With a striking blend of compositional acumen and genre-defying imagination, Michael Abels has been composing evocative, highly sophisticated works for more than 30 years. But it is during this last decade, following his collaboration with award-winning director Jordan Peele on 2016’s Get Out, that moviegoers have truly discovered the talent of this incredibly compelling composer. Like Korngold’s, Abels’ achievements in the concert hall preceded his success in Hollywood. In 1990, just after the Berlin Wall’s collapse, Abels fulfilled a commission from the Phoenix Symphony to write Global Warming, a brilliant work that illuminates the planet’s melting ice caps, melting tensions at the end of the Cold War, and the “melting pot” of immigrant cultures in his Los Angeles neighborhood. Abels’ gift for musical storytelling is evident in the first bar; his use of open intervals and stark orchestration evoking a sweltering desert heat, replete with the sound of buzzing cicadas. With intricate counterpoint, he seamlessly weaves an Irish folk tune with a Middle Eastern melody, creating what he calls a “a noisy yet harmonious world village.” Abels’ compositional voice is so advanced and his technique so masterly that he can turn up the thermostat, celebrate global events, and tackle an existential crisis, all without uttering a word of dialogue.

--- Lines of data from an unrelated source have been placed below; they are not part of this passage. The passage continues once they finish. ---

Simulation summary

crystal & symmetry & case & experimental value & theory & remark & result \\
\hline
monoclinic ordered InTe0.5Se0.25S0.25 & Cm & - & - & DFT (LDA) & - & m_e* 0.78 m_0 \\
trigonal TiNbAlC & P-3m1 & (0001) in-plane biaxial strain of +1.5% & - & DFT-PBE & - & DOS near E_F (about ±0.2 eV) 0.329 states/eV per atom; total energy per atom referenced to zero strain 6.644 meV per atom; mean in-plane normal stress in the tension-positive convention 4.897 GPa \\
CaZn3O4 & Amm2 & +2% biaxial strain in the (010) plane & - & HSE06@PBE & - & calculated bandgap energy 2.7 eV \\
fergusonite LaNbO4 & C2/c & +1% biaxial strain in the (010) plane, other dimensions held & - & DFT-PBEsol & - & ⟨d_NN⟩ 1.980 Å; smallest first-neighbour distance of niobium 1.857 Å; longest Nb bond length in the first coordination shell 1.928 Å \\
L10 NiFe & P4/mmm & (001) in-plane biaxial strain of -3% & unstrained Fe0.5Ni0.5 (alloy, Fm-3m): ordered moment 2.6 μB (for Fe, neutron diffraction and magnetometry) & DFT-PBE & - & DOS near E_F (about ±0.2 eV) 0.663 states/eV per atom; average v_F 4.384 10⁵ m/s; near-E_F spin polarization -19.39 %; largest local spin magnetic moment μ_spin 2.408 μB \\
rhombohedral Nb5CN4 & R-3m & - & - & DFT-PBEsol & - & DOS near E_F (about ±0.2 eV) 0.428 states/eV per atom \\
rhombohedral ScTaC2 & R-3m & - & - & DFT-PBEsol & - & mean atomic volume 11 A^3/atom \\
orthorhombic Al3B4N6P & Imm2 & (100) in-plane biaxial strain of +1% & - & DFT-PBE & - & lattice parameter a 2.752 Å; unit cell dimension b 2.901 Å; unit-cell edge length c 30.64 Å; theoretical density 3.248 g/cm3; ⟨d_NN⟩ 1.715 Å; smallest first-neighbour distance of boron 1.624 Å \\
GaBSb2 & P-4m2 & - & - & DFT-PBEsol & without LO-TO splitting & maximum zone-center phonon frequency (no LO-TO splitting) 520 cm^-1 \\
ZrCrN2 & P4/mmm & - & - & DFT-r2SCAN & - & DOS near E_F (about ±0.2 eV) 0.327 states/eV per atom; average v_F 5.814 10⁵ m/s; near-E_F spin polarization 42.44 %; largest local spin magnetic moment μ_spin 3.105 μB \\
monoclinic Ga3Al2BN6 & Cm & at 2 gigapascals & - & HSE06@PBE & - & calculated bandgap energy 4.5 eV \\
rhombohedral ZrTiSiN & R3m & - & - & PET-OMat-S (machine-learned potential) & - & formation energy per atom -1.1 eV atom⁻¹ \\
Heusler Co2MnSi & Fm-3m & - & volume 11.09 Å³/atom (diffraction) & DFT-r2SCAN & - & mean atomic volume 11 A^3/atom \\
tetragonal ordered Zn0.5Hg0.5Te & P-4m2 & (001) in-plane biaxial strain of +1% & - & DFT-PBEsol & - & mean atomic volume 31 A^3/atom \\
trigonal WVSe2Te2 & P3m1 & - & - & DFT-PBEsol & doubtful: it includes the strain energy of another functional's geometry & formation energy per atom -0.4 eV atom⁻¹ \\
tetragonal magnesium metagermanate & P4mm & at 0.5 gigapascals & - & DFT-r2SCAN & doubtful & hole effective mass (harmonic mean over directions) 1.167 m_0 \\
orthorhombic Mn2RuPtSb2 & Pmn21 & - & - & DFT-PBEsol & - & magnetization M 1.1 μB per atom \\
BeMg3Hg3S7 & R3m & - & - & SevenNet-0 (machine-learned potential) & - & mean atomic volume 23 A^3/atom \\
Mg2PBr & - & two-dimensional crystal & - & WC & without LO-TO splitting & maximum zone-center phonon frequency (no LO-TO splitting) 419 cm^-1 \\
wurtzite cadmium sulfide & - & (0001) in-plane biaxial strain of +1.2% & unstrained CdS (P63mc): volume 25.12 Å³/atom (diffraction) & DFT (LDA) & - & mean atomic volume 24 A^3/atom \\
hexagonal La8NiAl3 & P63mc & - & - & DFT-PBE & - & magnetization M 0.0 μB per atom \\
tetragonal Pb3Ti2SnO9 & P4mm & (001) in-plane biaxial strain of -2.4% & - & DFT-PBEsol & - & mean atomic volume 13 A^3/atom \\
hexagonal molybdenum phosphide & P-6m2 & (10-10) in-plane biaxial strain of -1% & unstrained MoP (P-6m2): density 7.34 g/cm³; unstrained MoP (WC type, hexagonal, P-6m2): a = 3.23, c = 3.207 Å & DFT-PBE & - & unit-cell edge length c 3.163 Å; theoretical density 7.337 g/cm3; ⟨d_NN⟩ 2.446 Å; smallest first-neighbour distance of molybdenum 2.446 Å; longest Mo bond length in the first coordination shell 2.454 Å; strain perpendicular to the (10-10) plane 0.825 % \\
hexagonal ordered Hf0.5Zr0.5N & P-6m2 & (0001) in-plane biaxial strain of -3% & - & rSCAN & - & calculated bandgap energy 0.0 eV \\
hexagonal Hf6AlSiC4 & P-6m2 & - & - & DFT-PBE & - & formation energy per atom -0.9 eV atom⁻¹ \\
trigonal ordered MgS0.5Se0.5 & P3m1 & - & - & PET-OMat-S (machine-learned potential) & - & formation energy per atom -1.3 eV atom⁻¹ \\
WSeTe & P-3m1 & -1% biaxial strain in the (0001) plane & - & SevenNet-0+D3(BJ) (machine-learned potential) & without LO-TO splitting & maximum zone-center phonon frequency (no LO-TO splitting) 241 cm^-1 \\
MnPtPdNi & Pmmm & - & - & DFT-PBE & - & magnetization M 1.1 μB per atom \\
BiSbS3 & - & two-dimensional crystal & - & DFT-PBE & - & ionization energy 5.9 eV \\
ZrTi3O8 & Cm & +3% biaxial strain in the (010) plane, other dimensions held & - & rigid-ion Morse (force field) & - & total energy per atom referenced to zero strain 27.82 meV per atom; mean in-plane normal stress in the tension-positive convention 11.22 GPa \\
trigonal tin dioxide & P3121 & - & SnO2 (P42/mnm): volume 11.92 Å³/atom (diffraction) & PET-OMAD-S (machine-learned potential) & - & mean atomic volume 16 A^3/atom \\
MgNi3O4 & R-3m & at 3 GPa & - & DFT-PBEsol & - & mean atomic volume 9 A^3/atom \\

This brings us back to Strauss, a highly influential figure who might have enjoyed knowing the heights to which his musical descendants have soared over the last century. Examining the celluloid thread that runs through these four compositions, we are reminded how much we all share with our musical ancestors and how fortunate we are to speak this magical, universal language. After all, with music, you can express so much …without saying anything at all.